Hi all,
I recently encountered the word GEMM. I’m a bit confused about the usage of GEMM in Pytorch: how does it differ from the normal matrix-matrix multiplication? For example, I’ve read something about turning the convolution to a matrix multiplication, i.e., unfold + GEMM + reshape procedure. I’m wondering how is the GEMM implemented in Pytorch.

Suppose I have a Conv layer, if I first unfold the input to a 3D matrix (with the 1st dimension to be batch dimension), and reshape the weight to a 2D matrix, then perform a multiplication

GEMM (general matrix multiplication) is used as a synonym for “matrix multiplication” and comes from the “BLAS world” if I’m not mistaken.
Have you seen GEMM in the docs somewhere? If so, I think we should replace it.

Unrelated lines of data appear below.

Computed values

Within r2SCAN+rVV10 with HSE06 band edges, Pm-3n Nb3Ge(100) on Pnma Sr2Sn(100) (remark: this method failed a lab check: a barrier's change between two metals on one substrate) is found to have an electron Schottky barrier of -0.109 eV and a hole Schottky barrier of 0.636 eV.
tetragonal FePt(001) on top of orthorhombic Bi<sub>2</sub>SiO<sub>5</sub>(100) was studied in r2SCAN+rVV10, where its shortest distance across the interface equals 1.86 Å and its interface dipole equals -1.19 eV.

Task: estimate the HSE06 result for MgGa₂SnN₄ (Amm2).
Answer: cell volume per atom 12.6 A^3/atom

Q: What does SevenNet-0 (machine-learned potential) give for SrIrCo (Imma)?
A: The cell volume per atom is 18.3 A^3/atom.

Task: estimate the MACE-MPA-0+D3(BJ) (machine-learned potential) result for HgZnSeTe (P1) (P1 site ordering, fraction of unlike pairs = 58%).
Answer: cell volume per atom 28.7 A^3/atom

Task: estimate the GFN1-xTB (tight binding) result for NbWSe4 (Pm).
Answer: cell volume per atom 17.9 A^3/atom

Task: estimate the PBEsol result for Co₄Ga₃Ge (P4/mmm).
Answer: cell volume per atom 11.6 A^3/atom

Task: estimate the PBEsol result for Si3Ge5 (P-43m).
Answer: cell volume per atom 21.8 A^3/atom

Q: What does CHGNet 0.3.0 (machine-learned potential) give for VMoF6 (I4/mmm)?
A: The cell volume per atom is 16.8 A^3/atom.

Q: What does HISS+SOC give for NaNbTe2 (P-6m2)?
A: The cell volume per atom is 25.1 A^3/atom.

Q: What does PET-OMat-S (machine-learned potential) give for PtCuAl₃ (Imm2)?
A: The cell volume per atom is 14.6 A^3/atom.

Task: estimate the optB86b-vdW result for CuCoSn₄ (I422).
Answer: cell volume per atom 19.4 A^3/atom

Q: What does PBEsol give for chalcopyrite zinc silicon arsenide (uniaxial strain ∥ [001]: +1.2%)?
A: The cell volume per atom is 21.5 A^3/atom.

Q: What does SevenNet-l3i5 (machine-learned potential) give for IrPd₂NiSi₄ (Pm)?
A: The cell volume per atom is 14.3 A^3/atom.

Task: estimate the LDA result for K3Na2AuO2Te (P-4m2) (-1% biaxial strain in the (001) plane).
Answer: cell volume per atom 24.5 A^3/atom

Task: estimate the PBEsol result for calcium hydride (Fm3̄m) (+1% biaxial strain parallel to (001)).
Answer: cell volume per atom 13.1 A^3/atom
Measurements on unstrained CaH2 (Pnma) find a volume of 12.25 Å³/atom (150 K, diffraction).

Task: estimate the PBEsol result for Co₂Ir₆Ni (Fmmm).
Answer: cell volume per atom 12.9 A^3/atom

Task: estimate the r2SCAN result for CuAlW2O8 (P-3m1).
Answer: cell volume per atom 12.9 A^3/atom

Task: estimate the PET-MAD-S 1.6 (machine-learned potential) result for InGaAs₂ (P3m1) (+0.8% biaxial strain parallel to (101̄0)).
Answer: cell volume per atom 25.9 A^3/atom

Q: What does rSCAN give for SnGe₃Te₄ (Pmmm)?
A: The cell volume per atom is 28.2 A^3/atom.

Q: What does HSE06+D3(BJ) give for C2H3AuClN (P21/m) (at 1.5 GPa)?
A: The cell volume per atom is 12.7 A^3/atom.

Q: What does HISS give for Ca2Ir4InGe3 (P-4m2) (-3.6% uniaxial strain along [001])?
A: The cell volume per atom is 18.3 A^3/atom.

Task: estimate the rev-vdW-DF2 result for TiSnPtS₆ (P3̄1c).
Answer: cell volume per atom 21.0 A^3/atom

Q: What does rVV10 give for Nb2S2SeTe (Pm)?
A: The cell volume per atom is 22.9 A^3/atom.

Task: estimate the MACE-MPA-0 (machine-learned potential) result for Mg2TiO4 (Imma) (at 8 GPa).
Answer: cell volume per atom 10.5 A^3/atom

Task: estimate the PBEsol result for IrSbTe (P21/c).
Answer: cell volume per atom 22.8 A^3/atom

Q: What does r2SCAN+rVV10 give for Pb₃Te₄ (R3̄m)?
A: The cell volume per atom is 34.1 A^3/atom.

Q: What does r2SCAN give for cobalt(II) telluride (I4/m)?
A: The cell volume per atom is 19.2 A^3/atom.

Q: What does r2SCAN give for Mn4ZnGaN2 (P-6m2)?
A: The cell volume per atom is 11.3 A^3/atom.

Q: What does HSE06 give for GdZnSi (P6̄m2)?
A: The cell volume per atom is 20.3 A^3/atom.

Q: What does PBEsol give for Na₂H₄InO₄F (P4/nmm)?
A: The cell volume per atom is 12.5 A^3/atom.

Q: What does PBEsol give for SmNi₃B₂ (P6/mmm)?
A: The cell volume per atom is 11.0 A^3/atom.

Task: estimate the HSE06 result for Ta₇Ni (Im3̄m) (+0.75% biaxial strain parallel to (110)).
Answer: cell volume per atom 17.2 A^3/atom

Task: estimate the r2SCAN result for Pd₂Ge (P4/nmm) (-2.4% biaxial strain parallel to (001)).
Answer: cell volume per atom 15.1 A^3/atom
Be4HgS5 [No. 119], ε_[110] = -1%, uniaxial
functional: r2SCAN meta-GGA
lowest optical phonon at the zone centre (negative if imaginary): 25.81 cm⁻¹
mean electronic relative permittivity: 5.671
long-wavelength refractive index (mean over directions): 2.381

Ir5Co3 [P4/mmm]
functional: HSE06 hybrid DFT
formation energy: 0.0 eV/atom

SnGe12Si3 [No. 156], +3% isotropic strain within the (0001) plane
functional: HISS
theoretical smallest direct gap: 0.257 eV
energy relative to the unstrained cell: 25.64 meV/atom
mean in-plane stress, positive in tension: 5.814 GPa

ZnAg2SiSTe3 [No. 8], fixed Ag2CdSiSTe3 cell
functional: HSE06 hybrid DFT
theoretical smallest direct gap: 0.925 eV

RbPN2 [No. 227]
functional: PET-OMat-S (machine-learned potential)
shear modulus (Hill average): 107.2 GPa
Young's modulus (Hill average): 260.3 GPa
elastic constant C11: 234.8 GPa
elastic constant C12: 109.8 GPa
elastic constant C44: 154.0 GPa
Poisson's ratio (Hill average): 0.214

MoGdN3 [No. 63]
functional: mBEEF
theoretical band gap: 1.0 eV

Sn3S2Se [No. 71]
functional: rSCAN
formation energy: -0.4 eV/atom

Ca3PBr3 [No. 221], ε_[001] = -1%, uniaxial
functional: WC
energy relative to the unstrained cell: 0.833 meV/atom
uniaxial stress, positive in tension: -0.976 GPa

BiRh2Ti2As [No. 115]
functional: r2SCAN+D3(BJ)
remark: doubtful
static dielectric constant: 27

Zn5Pb [R32]
functional: r2SCAN meta-GGA
density of states within about 0.2 eV of the Fermi level: 0.233 states/eV per atom
shear modulus (Hill average): 9.46 GPa
Young's modulus (Hill average): 26.94 GPa
elastic constant C11: 99.00 GPa
elastic constant C12: 67.16 GPa
elastic constant C13: 39.98 GPa

CdZnHgMgTe4 [No. 8], -2% isotropic strain within the (010) plane
functional: r2SCAN meta-GGA
volume: 33 Å³/atom

Zn2CdMg2Te5 [No. 160]
functional: PET-OMat-S (machine-learned potential)
shear modulus (Hill average): 14.71 GPa
Young's modulus (Hill average): 38.93 GPa
elastic constant C11: 56.73 GPa
elastic constant C12: 27.93 GPa
elastic constant C13: 23.01 GPa
elastic constant C33: 68.56 GPa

Simulation summary

Within LDA, a GaVC₂(11-20) slab (P6₃mc, #186) (film 4.9 angstroms in thickness) is found to have an electron affinity χ of 4.44 eV.
A K atom occupying a Cs lattice site in tetragonal Os$_2$CsO$_6$ (No. 141) (1 in 4) was studied in PBEsol, where its substitutional energy equals 0.36 eV.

Simulation summary

Crystal  Space group  Case  Functional  Remark  Surface energy σ [J m-2]
tetragonal Co2SrAs2  #139  (101) surface plane, 7.4 Å thick layer  PET-OMat-S (machine-learned potential)  -  0.81
orthorhombic Mo2WSi6  #21  (001) surface plane, 19.7 Å thick layer  DFT-r2SCAN  doubtful: it includes the strain energy of another functional's geometry  2.05
tetragonal Cu2LaSi2  #139  (100) surface plane, 6.2 Å thick layer  DFT-PBE  doubtful: it includes the strain energy of another functional's geometry  1.57
orthorhombic Sn2Si3CGe4  #44  (010) surface plane, 6.0 Å thick layer  DFT-r2SCAN  doubtful: it includes the strain energy of another functional's geometry  1.10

Crystal	System	Method	Remark	Result
amorphous InGaZnO4	Ga atom (bonded to 4 O; 3.64 Å from the defect) at an O vacancy (charge 0; the missing O was bonded to 1 In and 3 Ga; nearest metals Ga at 1.8 Å, Ga at 2.3 Å, Ga at 2.3 Å, In at 2.4 Å and Ga at 3.6 Å)	HSE06 on r2SCAN geometries	such values missed their lab check; a learned potential made the glass; it may ionize in a larger cell	NQCC C_Q for Ga-71 20.7 MHz
amorphous 4:1:1 indium-gallium-zinc oxide	Ga atom (bonded to 5 O; to 6 O without the defect; 3.56 Å from the defect) at interstitial H (charge -1; as H on metal; nearest metals In at 1.8 Å, In at 2.5 Å, In at 2.9 Å, Zn at 3.3 Å and Zn at 3.5 Å)	r²SCAN	such values missed their lab check; a learned potential made the glass; usually not the lowest form at this charge; includes a lasting rearrangement of the glass	NQCC C_Q for Ga-71 -18.5 MHz; quadrupolar asymmetry parameter ηQ 0.63
amorphous Ga2O3 (a-Ga2O3)	Ga atom (neighbours O at 1.84, 1.91, 1.97 and 2.01 Å; H at 1.71 Å; nearest metal Ga at 2.85 Å; 1.71 Å from the defect) at an O vacancy holding two H (charge +2; as one H on metal and a hydroxyl; the missing O was bonded to 3 Ga; nearest metals Ga at 1.8 Å, Ga at 1.9 Å, Ga at 2.4 Å, Ga at 3.1 Å and Ga at 3.5 Å)	r²SCAN	such values missed their lab check; a learned potential made the glass; the sign means little, as η is near 1	NQCC C_Q for Ga-71 14.3 MHz; quadrupolar asymmetry parameter ηQ 0.95
amorphous 1:4:1 indium-gallium-zinc oxide	Ga atom (bonded to 4 O; to 5 O without the defect; 3.68 Å from the defect) at interstitial H (charge -1; as H on metal; nearest metals Ga at 1.6 Å, Ga at 2.9 Å, Ga at 3.1 Å, In at 3.2 Å and In at 3.2 Å)	r²SCAN	such values missed their lab check; a learned potential made the glass; usually not the lowest form at this charge; includes a lasting rearrangement of the glass; the sign means little, as η is near 1	NQCC C_Q for Ga-71 -20.7 MHz; quadrupolar asymmetry parameter ηQ 0.95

Formula  Symmetry  System  Method  Result
Mg2HgZnS4  I-42m  Au substituting for Zn, 1 in 5  HLE16  total spin magnetic moment of the cell 0.998 Bohr magnetons; maximum local spin moment 0.207 Bohr magnetons
orthorhombic Al9WTi2  Fmmm  -  r²SCAN  density of states within about 0.4 eV of the Fermi energy 0.275 states/eV per atom; mixing energy relative to TiAl3 and WAl3 in the I4/mmm structure -40.84 meV atom⁻¹
tetragonal Ag2Ti3  I4/mmm  -  r²SCAN+D3(BJ)  density of states within about 0.4 eV of the Fermi energy 1.013 states/eV per atom
TlIn4I5  Immm  (100) surface, 4.8 Å film  HSE06  ⟨d_NN⟩ 3.247 Å; separation of the film's two opposite outermost atomic planes 2.434 Å; shortest nearest-neighbor distance 3.221 Å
{"formula": "V2CAs MAX phase", "xc": "BLYP", "longitudinal velocity of sound [km s⁻¹]": 7.03, "transverse sound velocity [km s⁻¹]": 4.00, "θ_Debye [K]": 569, "lab value": "Debye temperature = 444 K (211 MAX phase, calorimetric)"}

Thanks for your reply. No, I didn’t see GEMM in Pytorch docs. But I saw there are some matrix multiplication functions in Pytorch for BLAS operations, such as mm, bmm and etc. It seems they are dealing with matrix multiplications with different dimensions (2D/3D). I have two questions:

From your description, matmul is also a kind of GEMM, right? Since it is performing matrix multiplication.

How does matmul differ from functions for BLAS operations (e.g., mm, bmm) in terms of the performance? Does BLAS function have a faster implementation for matrix multiplication?